Reproduce the following material exactly, including every line.

Supplied information →
+++++
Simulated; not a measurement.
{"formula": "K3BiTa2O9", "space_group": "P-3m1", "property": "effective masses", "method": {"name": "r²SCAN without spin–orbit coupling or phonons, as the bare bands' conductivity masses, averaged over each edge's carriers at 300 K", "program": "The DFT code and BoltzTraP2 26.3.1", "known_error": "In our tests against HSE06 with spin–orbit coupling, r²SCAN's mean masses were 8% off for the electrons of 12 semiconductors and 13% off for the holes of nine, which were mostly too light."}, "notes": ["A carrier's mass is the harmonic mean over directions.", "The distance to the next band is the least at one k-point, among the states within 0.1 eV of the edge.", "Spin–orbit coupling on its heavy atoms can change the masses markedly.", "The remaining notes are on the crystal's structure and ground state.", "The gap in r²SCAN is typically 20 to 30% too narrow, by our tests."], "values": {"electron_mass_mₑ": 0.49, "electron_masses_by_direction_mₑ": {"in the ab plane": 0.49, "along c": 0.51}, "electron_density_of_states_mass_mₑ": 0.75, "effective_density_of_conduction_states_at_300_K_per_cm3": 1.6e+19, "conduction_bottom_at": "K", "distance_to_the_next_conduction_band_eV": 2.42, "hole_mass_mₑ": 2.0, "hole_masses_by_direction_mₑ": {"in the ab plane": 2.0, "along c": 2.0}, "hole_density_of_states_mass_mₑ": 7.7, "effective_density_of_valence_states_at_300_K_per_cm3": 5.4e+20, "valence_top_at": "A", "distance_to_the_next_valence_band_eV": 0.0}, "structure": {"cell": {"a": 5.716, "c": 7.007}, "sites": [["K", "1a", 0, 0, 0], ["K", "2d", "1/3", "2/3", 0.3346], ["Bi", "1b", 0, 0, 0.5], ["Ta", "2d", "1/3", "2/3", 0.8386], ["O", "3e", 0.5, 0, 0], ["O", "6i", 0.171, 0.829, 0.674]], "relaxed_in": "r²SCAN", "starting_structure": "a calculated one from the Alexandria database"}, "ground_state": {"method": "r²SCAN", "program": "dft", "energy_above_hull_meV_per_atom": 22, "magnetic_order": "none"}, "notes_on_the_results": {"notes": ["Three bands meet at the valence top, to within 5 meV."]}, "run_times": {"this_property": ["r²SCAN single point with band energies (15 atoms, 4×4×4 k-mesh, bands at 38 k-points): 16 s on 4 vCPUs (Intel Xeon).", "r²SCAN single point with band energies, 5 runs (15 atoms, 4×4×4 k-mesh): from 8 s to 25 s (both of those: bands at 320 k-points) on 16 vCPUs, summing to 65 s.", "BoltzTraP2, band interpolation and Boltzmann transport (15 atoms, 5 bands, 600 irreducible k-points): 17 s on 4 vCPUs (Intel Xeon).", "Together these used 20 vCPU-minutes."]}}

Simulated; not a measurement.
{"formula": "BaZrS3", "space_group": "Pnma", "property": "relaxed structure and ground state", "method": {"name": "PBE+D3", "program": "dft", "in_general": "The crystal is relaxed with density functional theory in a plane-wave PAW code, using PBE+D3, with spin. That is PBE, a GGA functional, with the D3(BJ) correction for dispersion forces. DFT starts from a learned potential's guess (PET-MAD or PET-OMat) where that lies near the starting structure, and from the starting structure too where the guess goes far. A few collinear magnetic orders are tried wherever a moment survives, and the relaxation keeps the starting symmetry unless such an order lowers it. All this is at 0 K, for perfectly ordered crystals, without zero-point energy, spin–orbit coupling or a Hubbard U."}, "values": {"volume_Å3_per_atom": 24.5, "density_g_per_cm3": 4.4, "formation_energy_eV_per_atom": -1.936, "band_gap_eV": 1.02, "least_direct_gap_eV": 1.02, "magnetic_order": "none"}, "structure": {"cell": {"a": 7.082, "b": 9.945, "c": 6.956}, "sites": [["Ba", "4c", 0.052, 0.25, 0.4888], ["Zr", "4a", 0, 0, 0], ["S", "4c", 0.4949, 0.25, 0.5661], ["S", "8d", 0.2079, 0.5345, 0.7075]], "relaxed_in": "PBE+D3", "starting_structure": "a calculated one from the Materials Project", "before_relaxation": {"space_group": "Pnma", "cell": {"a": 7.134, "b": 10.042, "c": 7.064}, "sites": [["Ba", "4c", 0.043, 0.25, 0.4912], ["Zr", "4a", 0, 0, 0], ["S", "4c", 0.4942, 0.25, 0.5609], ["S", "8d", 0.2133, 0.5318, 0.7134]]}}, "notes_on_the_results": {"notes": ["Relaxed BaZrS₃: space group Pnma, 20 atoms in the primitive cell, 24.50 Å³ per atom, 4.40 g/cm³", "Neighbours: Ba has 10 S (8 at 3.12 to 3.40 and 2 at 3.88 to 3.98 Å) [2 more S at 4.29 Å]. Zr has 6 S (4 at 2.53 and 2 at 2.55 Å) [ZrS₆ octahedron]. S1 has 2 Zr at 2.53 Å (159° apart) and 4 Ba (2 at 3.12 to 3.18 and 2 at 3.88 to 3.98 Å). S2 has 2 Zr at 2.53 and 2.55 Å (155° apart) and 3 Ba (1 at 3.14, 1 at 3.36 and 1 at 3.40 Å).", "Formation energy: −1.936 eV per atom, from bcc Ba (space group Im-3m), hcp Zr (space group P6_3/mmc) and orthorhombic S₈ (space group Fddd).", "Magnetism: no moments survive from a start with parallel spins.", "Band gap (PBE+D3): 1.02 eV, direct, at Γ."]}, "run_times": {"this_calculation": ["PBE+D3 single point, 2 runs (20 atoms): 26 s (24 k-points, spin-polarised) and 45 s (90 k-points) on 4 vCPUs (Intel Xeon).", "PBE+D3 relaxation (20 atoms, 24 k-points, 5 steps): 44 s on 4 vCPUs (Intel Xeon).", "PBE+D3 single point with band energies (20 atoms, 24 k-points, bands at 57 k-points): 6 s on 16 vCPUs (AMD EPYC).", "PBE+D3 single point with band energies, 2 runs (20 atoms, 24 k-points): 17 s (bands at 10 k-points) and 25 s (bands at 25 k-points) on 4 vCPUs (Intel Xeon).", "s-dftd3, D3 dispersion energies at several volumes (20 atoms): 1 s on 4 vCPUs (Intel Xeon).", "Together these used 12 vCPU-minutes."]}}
+++++
Response to this exercise →
Simulated; not a measurement.
{"formula": "K3BiTa2O9", "space_group": "P-3m1", "property": "effective masses", "method": {"name": "r²SCAN without spin–orbit coupling or phonons, as the bare bands' conductivity masses, averaged over each edge's carriers at 300 K", "program": "The DFT code and BoltzTraP2 26.3.1", "known_error": "In our tests against HSE06 with spin–orbit coupling, r²SCAN's mean masses were 8% off for the electrons of 12 semiconductors and 13% off for the holes of nine, which were mostly too light."}, "notes": ["A carrier's mass is the harmonic mean over directions.", "The distance to the next band is the least at one k-point, among the states within 0.1 eV of the edge.", "Spin–orbit coupling on its heavy atoms can change the masses markedly.", "The remaining notes are on the crystal's structure and ground state.", "The gap in r²SCAN is typically 20 to 30% too narrow, by our tests."], "values": {"electron_mass_mₑ": 0.49, "electron_masses_by_direction_mₑ": {"in the ab plane": 0.49, "along c": 0.51}, "electron_density_of_states_mass_mₑ": 0.75, "effective_density_of_conduction_states_at_300_K_per_cm3": 1.6e+19, "conduction_bottom_at": "K", "distance_to_the_next_conduction_band_eV": 2.42, "hole_mass_mₑ": 2.0, "hole_masses_by_direction_mₑ": {"in the ab plane": 2.0, "along c": 2.0}, "hole_density_of_states_mass_mₑ": 7.7, "effective_density_of_valence_states_at_300_K_per_cm3": 5.4e+20, "valence_top_at": "A", "distance_to_the_next_valence_band_eV": 0.0}, "structure": {"cell": {"a": 5.716, "c": 7.007}, "sites": [["K", "1a", 0, 0, 0], ["K", "2d", "1/3", "2/3", 0.3346], ["Bi", "1b", 0, 0, 0.5], ["Ta", "2d", "1/3", "2/3", 0.8386], ["O", "3e", 0.5, 0, 0], ["O", "6i", 0.171, 0.829, 0.674]], "relaxed_in": "r²SCAN", "starting_structure": "a calculated one from the Alexandria database"}, "ground_state": {"method": "r²SCAN", "program": "dft", "energy_above_hull_meV_per_atom": 22, "magnetic_order": "none"}, "notes_on_the_results": {"notes": ["Three bands meet at the valence top, to within 5 meV."]}, "run_times": {"this_property": ["r²SCAN single point with band energies (15 atoms, 4×4×4 k-mesh, bands at 38 k-points): 16 s on 4 vCPUs (Intel Xeon).", "r²SCAN single point with band energies, 5 runs (15 atoms, 4×4×4 k-mesh): from 8 s to 25 s (both of those: bands at 320 k-points) on 16 vCPUs, summing to 65 s.", "BoltzTraP2, band interpolation and Boltzmann transport (15 atoms, 5 bands, 600 irreducible k-points): 17 s on 4 vCPUs (Intel Xeon).", "Together these used 20 vCPU-minutes."]}}

Simulated; not a measurement.
{"formula": "BaZrS3", "space_group": "Pnma", "property": "relaxed structure and ground state", "method": {"name": "PBE+D3", "program": "dft", "in_general": "The crystal is relaxed with density functional theory in a plane-wave PAW code, using PBE+D3, with spin. That is PBE, a GGA functional, with the D3(BJ) correction for dispersion forces. DFT starts from a learned potential's guess (PET-MAD or PET-OMat) where that lies near the starting structure, and from the starting structure too where the guess goes far. A few collinear magnetic orders are tried wherever a moment survives, and the relaxation keeps the starting symmetry unless such an order lowers it. All this is at 0 K, for perfectly ordered crystals, without zero-point energy, spin–orbit coupling or a Hubbard U."}, "values": {"volume_Å3_per_atom": 24.5, "density_g_per_cm3": 4.4, "formation_energy_eV_per_atom": -1.936, "band_gap_eV": 1.02, "least_direct_gap_eV": 1.02, "magnetic_order": "none"}, "structure": {"cell": {"a": 7.082, "b": 9.945, "c": 6.956}, "sites": [["Ba", "4c", 0.052, 0.25, 0.4888], ["Zr", "4a", 0, 0, 0], ["S", "4c", 0.4949, 0.25, 0.5661], ["S", "8d", 0.2079, 0.5345, 0.7075]], "relaxed_in": "PBE+D3", "starting_structure": "a calculated one from the Materials Project", "before_relaxation": {"space_group": "Pnma", "cell": {"a": 7.134, "b": 10.042, "c": 7.064}, "sites": [["Ba", "4c", 0.043, 0.25, 0.4912], ["Zr", "4a", 0, 0, 0], ["S", "4c", 0.4942, 0.25, 0.5609], ["S", "8d", 0.2133, 0.5318, 0.7134]]}}, "notes_on_the_results": {"notes": ["Relaxed BaZrS₃: space group Pnma, 20 atoms in the primitive cell, 24.50 Å³ per atom, 4.40 g/cm³", "Neighbours: Ba has 10 S (8 at 3.12 to 3.40 and 2 at 3.88 to 3.98 Å) [2 more S at 4.29 Å]. Zr has 6 S (4 at 2.53 and 2 at 2.55 Å) [ZrS₆ octahedron]. S1 has 2 Zr at 2.53 Å (159° apart) and 4 Ba (2 at 3.12 to 3.18 and 2 at 3.88 to 3.98 Å). S2 has 2 Zr at 2.53 and 2.55 Å (155° apart) and 3 Ba (1 at 3.14, 1 at 3.36 and 1 at 3.40 Å).", "Formation energy: −1.936 eV per atom, from bcc Ba (space group Im-3m), hcp Zr (space group P6_3/mmc) and orthorhombic S₈ (space group Fddd).", "Magnetism: no moments survive from a start with parallel spins.", "Band gap (PBE+D3): 1.02 eV, direct, at Γ."]}, "run_times": {"this_calculation": ["PBE+D3 single point, 2 runs (20 atoms): 26 s (24 k-points, spin-polarised) and 45 s (90 k-points) on 4 vCPUs (Intel Xeon).", "PBE+D3 relaxation (20 atoms, 24 k-points, 5 steps): 44 s on 4 vCPUs (Intel Xeon).", "PBE+D3 single point with band energies (20 atoms, 24 k-points, bands at 57 k-points): 6 s on 16 vCPUs (AMD EPYC).", "PBE+D3 single point with band energies, 2 runs (20 atoms, 24 k-points): 17 s (bands at 10 k-points) and 25 s (bands at 25 k-points) on 4 vCPUs (Intel Xeon).", "s-dftd3, D3 dispersion energies at several volumes (20 atoms): 1 s on 4 vCPUs (Intel Xeon).", "Together these used 12 vCPU-minutes."]}}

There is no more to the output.